A Day In SWA


It was 8:15 p.m. on Sept. 16, and writers—mostly freshmen—were trickling into Benildus 101 for the Student Writers Association(SWA). Junior Adriel Contreras, current co-head of SWA, was drawing the SWA logo on the white board. Senior Katie Johnson, also co-head, was organizing her materials together. It was about five minutes past their starting time when everyone was settled. Johnson apologized to Contreras, and erased his logo in order to write the opening exercise.

It’s been four months into Johnson and Contreras’s first year running SWA—a task that not many writers were excited to tackle.

“What I didn’t realize was how much work SWA is,” said Contreras. “I’m an RA, I’ve been working in the mail room. It’s been challenging juggling everything.”

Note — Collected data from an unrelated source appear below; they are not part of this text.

Task: estimate the ML-HSE06 result for CeI2Cl6 (C2/c, #15).
Answer: predicted energy band gap 1.3 eV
Sr$_{2}$ScGaS$_{5}$ (space group No. 36)
functional: ML-r²SCAN
optical dielectric constant: 5.38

Na3MnPdO6 in C2 by ML-r2SCAN => P(E<sub>F</sub>) 98 %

Learned estimates of DFT results for materials that may not exist.

1. amorphous Si76Zn24 oxide: ML-r²SCAN+rVV10 (remark: a learned potential made the glass) formation energy E_f -2.70 eV atom⁻¹
2. amorphous In51Sn43P6 oxide: ML-r²SCAN+rVV10 (remark: a learned potential made the glass) formation energy E_f -1.83 eV atom⁻¹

Johnson asked the group to toss some words at her and the collection of writers were only happy to oblige. Pineapple, golden, obscene, ragamuffin, clout, juggernaut, panarama, and ostracices were some of the choice words among them. After compiling a list of 20 or so words, Johnson instructed the group to write a poem or flash fiction for the next 20 minutes using all or as many of the words that they could.

“SWA is good for creative writing students to just be seen on campus. It’s very easy for writers to stay locked up in their room and not be appreciated for their work,” said Johnson in explaining SWA’s unofficial mission statement. “It’s wonderful to use SWA for writers to have an on campus prescence.”

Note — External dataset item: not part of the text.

Predictions of a model fitted to DFT for known or invented materials:

At the ML-DFT (r2SCAN) level, CsClF$_4$ (space group C2/c) shows a cell volume per atom of 19.9 A^3/atom.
Properties predicted by machine learning for real and hypothetical materials (not simulated directly):

amorphous Se-S-Ga-As (24 at.% S, 15 at.% Ga and 10 at.% As, balance Se) / ML-r²SCAN+D3 (remark: a learned potential made the glass) / formation energy per atom -0.19 eV per atom
amorphous W-Ni-Al (38 at.% Ni and 9 at.% Al, balance W) / ML-r2SCAN meta-GGA (remark: a learned potential made the glass) / mass density 14.80 g cm⁻³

Contreras shared that sentiment and continued on the importance of collaboration.

“It’s important to have a community of writers to really establish itself,” said Contreras. “When you write, it’s so singular, it’s your own process. It’s important to get other people’s perspectives.”

Next, Contreras and Johnson ran through the bullet points of a typical SWA meeting. SWA opens with a 20-minute writing exercise that changes up each week. Following the exercise, there is a brief sharing section where if anybody wants to read their work they have the opportunity to. After sharing it turns to a conversation conducted by Contreras on a different topic related to writing each week. The first discussion centered around taking worn ideas a spinning new life into them. Another focused on forming a writing pattern.

“Writers can be so introspective,” started Johnson. “SWA is a good place to generate ideas and engage in intellectual conversations that may have been cut off once class ended.”

Contreras went on to talk about his experiences early in his SFUAD career.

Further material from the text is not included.